The naive assumption when dividing histograms with error bars is that the error bars are independent (the same assumption that is usually made when adding or subtracting), but the most common use-case for dividing is to make an efficiency plot, in which the numerator is a strict subset of the denominator and both are counting statistics. Even when we know that this is the case, there are different ways of handling the statistics that differ for ratios close to 0 or 1. See the table on this page. There are strong arguments for some of these options, but not everybody agrees.
So if there is a way to divide histograms in a histogramming library, it should probably be some kind of method call, so that the statistical treatment can be configurable. If it's just the /
operator, a lot would have to be assumed.
So if there is a way to divide histograms in a histogramming library, it should probably be some kind of method call, so that the statistical treatment can be configurable. If it's just the
/
operator, a lot would have to be assumed.

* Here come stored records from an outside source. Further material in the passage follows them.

Neural-network predictions:

crystal  symmetry  system  functional  remark  result
lithium zinc arsenide  P6₃/mmc, No. 194  (0001) surface plane  ML-r2SCAN+rVV10  -  E_vac − E_VBM 3.06 eV
4H-SiC(000-1) contacted by Hf₂Ga₃  -  -  ML-r2SCAN with HSE06 band edges  this method failed a lab check  n-type Schottky barrier height 1.34 eV
Ir(111)/tugarinovite-type WO₂(100) interface  -  -  ML-r2SCAN+rVV10  this method failed a lab check  work of separation W_sep 2.21 J/m²
hafnium metal  P6₃/mmc, No. 194  single titanium impurity atom  ML-r2SCAN meta-GGA  -  solution enthalpy referenced to the pure solute element 0.21 eV
SbTa₃Te₇W₂₁  P-1, No. 2  -  ML-r2SCAN meta-GGA  -  electrical resistivity at 300 K 64 μΩ·cm
non-crystalline Al18.2Si14Y5.7O59.1N3.1  -  -  ML-HSE06 hybrid DFT  a learned potential made the glass  predicted Eg (with band tails) 5.04 eV
Cd2SeS  I-42d  -  ML-r2SCAN+rVV10  -  effective mass (holes) 0.86 m_0
amorphous 92.5ZrO₂·7.5Ta₂O₅  -  -  ML-r2SCAN+rVV10  a learned potential made the glass  ρ 5.96 g/cm3
BeGa2Te4  I-4  -  ML-r2SCAN meta-GGA  -  r2SCAN-BTE orientationally averaged lattice thermal conductivity at room temperature in the isotopically pure limit 7.8 W/mK
ZrTe2S  P21/m  -  ML-r2SCAN+rVV10  -  modulus of elasticity in shear 17.9 GPa
amorphous 44.9Ga₂O₃·42.5SnO₂·12.6In₂O₃  -  -  ML-r2SCAN+rVV10  a learned potential made the glass  elastic modulus 123 GPa
LaAu5S4  P-1  -  ML-r2SCAN meta-GGA  -  total (electronic + ionic) dielectric constant 13.5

A fitted model's guesses for real and hypothetical materials (not first-principles results).

Crystal, Space group, Method, Electron work function [eV]
(110) Ba₇Nb₁₄Te₂Pd₂₀ surface, I4̄m2, ML-DFT (r2SCAN), 3.2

yes, definitely! If it's not appropriate to include in a histogramming library, is this something that people are doing manually in their analyses? Or is there some other stats package that's more appropriate to be using here? Because right now, the simplest way of making an efficiency plot seems to me to convert boost_histograms into TH1 and divide there, which is a little silly!
coffea
histogram implementation has some of the relevant methods already implemented (https://coffeateam.github.io/coffea/modules/coffea.hist.html).
hist
now too: https://hist.readthedocs.io/en/latest/reference/hist.html#module-hist.intervals
hist
to make a ratio plot where the ratio is an efficiency then you could just follow the example in the User Guide with kwarg
rp_uncertainty_type="poisson-ratio"
(where of course you'd change the histograms so that hist_1
is a strict subset of hist_2
).
I think the
coffea
histogram implementation has some of the relevant methods already implemented (https://coffeateam.github.io/coffea/modules/coffea.hist.html).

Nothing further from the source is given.